Why stocks alone are a risky bet

The piece points out that anyone who started investing after 2009 has only known a market that goes up, with the S&P 500 returning roughly 15% a year and recovering from every dip within 16 months.

River warns this is not normal:

“It’s the best sustained run in modern history, and it has trained an entire generation to believe that stocks always recover quickly.”

The report highlights the forward price-to-earnings ratio, currently at 22.5, as a warning sign:

“If history is any indication, stocks this expensive have usually delivered low or negative returns over the following decade.”

The real villain is inflation

River argues the bigger threat is inflation eating away at gains.

In the 1970s, U.S. stocks lost nearly half their value over 13 years after adjusting for inflation, while gold rose 5X.

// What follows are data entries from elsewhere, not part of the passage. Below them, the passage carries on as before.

Calculations on ordered CdSe0.25Te0.75 (space group No. 156) with SCAN yield a m_e* of 0.08 m_e.
Calculations on InAlO3 (space group R3c) with PBEsol yield a m_e* of 0.28 m_e.
Calculations on Cu2PbO2 (space group No. 15) (sheared by +6.75% between the [100] and [010] axes) with PBE yield a m_e* of 0.43 m_e.
With PBE, we obtain for Rb4ZrSe4 (space group No. 215) (ε_biax = +2% in the (110) plane) a m_e* of 0.46 m_e.
With rev-vdW-DF2, we obtain for ordered W0.25Mo0.75Te2 (space group No. 25) (uniaxial strain ∥ [100]: -1%) (remark: doubtful) a m_e* of 0.48 m_e.
With BLYP, we obtain for MnTiO3 (space group R3c) (at 4 GPa) (remark: doubtful) a m_e* of 2.28 m_e.
Calculations on NaLiTaNbO6 (space group No. 146) with PBE yield a m_e* of 1.19 m_e.
Calculations on a sheet of ordered InSe0.75S0.25 with PBE yield a m_e* of 0.20 m_e.
With LDA, we obtain for CsPbSnF5 (space group No. 69) a m_e* of 0.60 m_e.
Calculations on SnHfO3 (space group R-3) (-3% biaxial strain in the (0001) plane) with optB88-vdW yield a m_e* of 0.91 m_e.
Calculations on ordered InSe0.5S0.5 (space group No. 31) with r²SCAN yield a m_e* of 0.33 m_e.
With PBE, we obtain for trirutile ZnTa2O6 a m_e* of 0.95 m_e.
Calculations on HfZr2TiO8 (space group No. 21) (uniaxial strain ∥ [100]: -1%) with r²SCAN yield a m_e* of 0.95 m_e.
With PBE, we obtain for LaSc2LuO6 (space group No. 155) a m_e* of 0.69 m_e.
Calculations on ordered Hf0.4Zr0.6O2 (space group No. 166) with RPBE yield a m_e* of 0.89 m_e.
Calculations on GeSSe (space group No. 156) with r²SCAN (remark: doubtful: the gap is so narrow that the bands may be inverted) yield a m_e* of 0.28 m_e.
Calculations on Be3ZnO4 (space group No. 38) (sheared by +2.4% between the [001] and [010] axes) with RPBE yield a m_e* of 0.46 m_e.
Calculations on MgSnO2 (space group Imma) with PBE yield a m_e* of 0.30 m_e.
Calculations on WMo3S7Se (space group No. 156) (ε_biax = +2% in the (0001) plane) with vdW-DF-C09 (remark: doubtful: the gap is so narrow that the bands may be inverted) yield a m_e* of 0.61 m_e.
Calculations on corundum-type Lu2S3 with PBEsol (remark: doubtful) yield a m_e* of 0.86 m_e.
With PBEsol, we obtain for KLiNb2O6 (space group R32) a m_e* of 0.48 m_e.
With PBEsol, we obtain for InGaO3 (space group No. 148) (ε_biax = +1.2% in the (0001) plane) a m_e* of 0.17 m_e.
Calculations on ordered Sn0.5Ge0.5O (space group No. 31) with rev-vdW-DF2 (remark: doubtful) yield a m_e* of 0.51 m_e.
With PBEsol, we obtain for ordered Sn0.25Si0.75O2 (space group No. 5) (uniaxial strain ∥ [010]: -1.5%) a m_e* of 0.74 m_e.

The newsletter ties this to government finances:

“The easiest way for the government to reduce its debt burden is through inflation. Inflation is the one way out that requires no vote and no campaign.”

With U.S. debt near $40 trillion and $1.4 trillion in annual interest payments, River sees that pressure building again.

Why bitcoin protects purchasing power

Stocks and bonds share the same flaw, the report says, because neither is scarce. River contrasts that with gold and bitcoin:

“Bitcoin’s scarcity is absolute. Its supply is mathematically fixed at 21 million coins, forever.”

River notes that over the past decade, putting 10% of a portfolio into bitcoin would have boosted returns nearly 4X, while a 20% gold allocation raised returns ~50% and lowered volatility.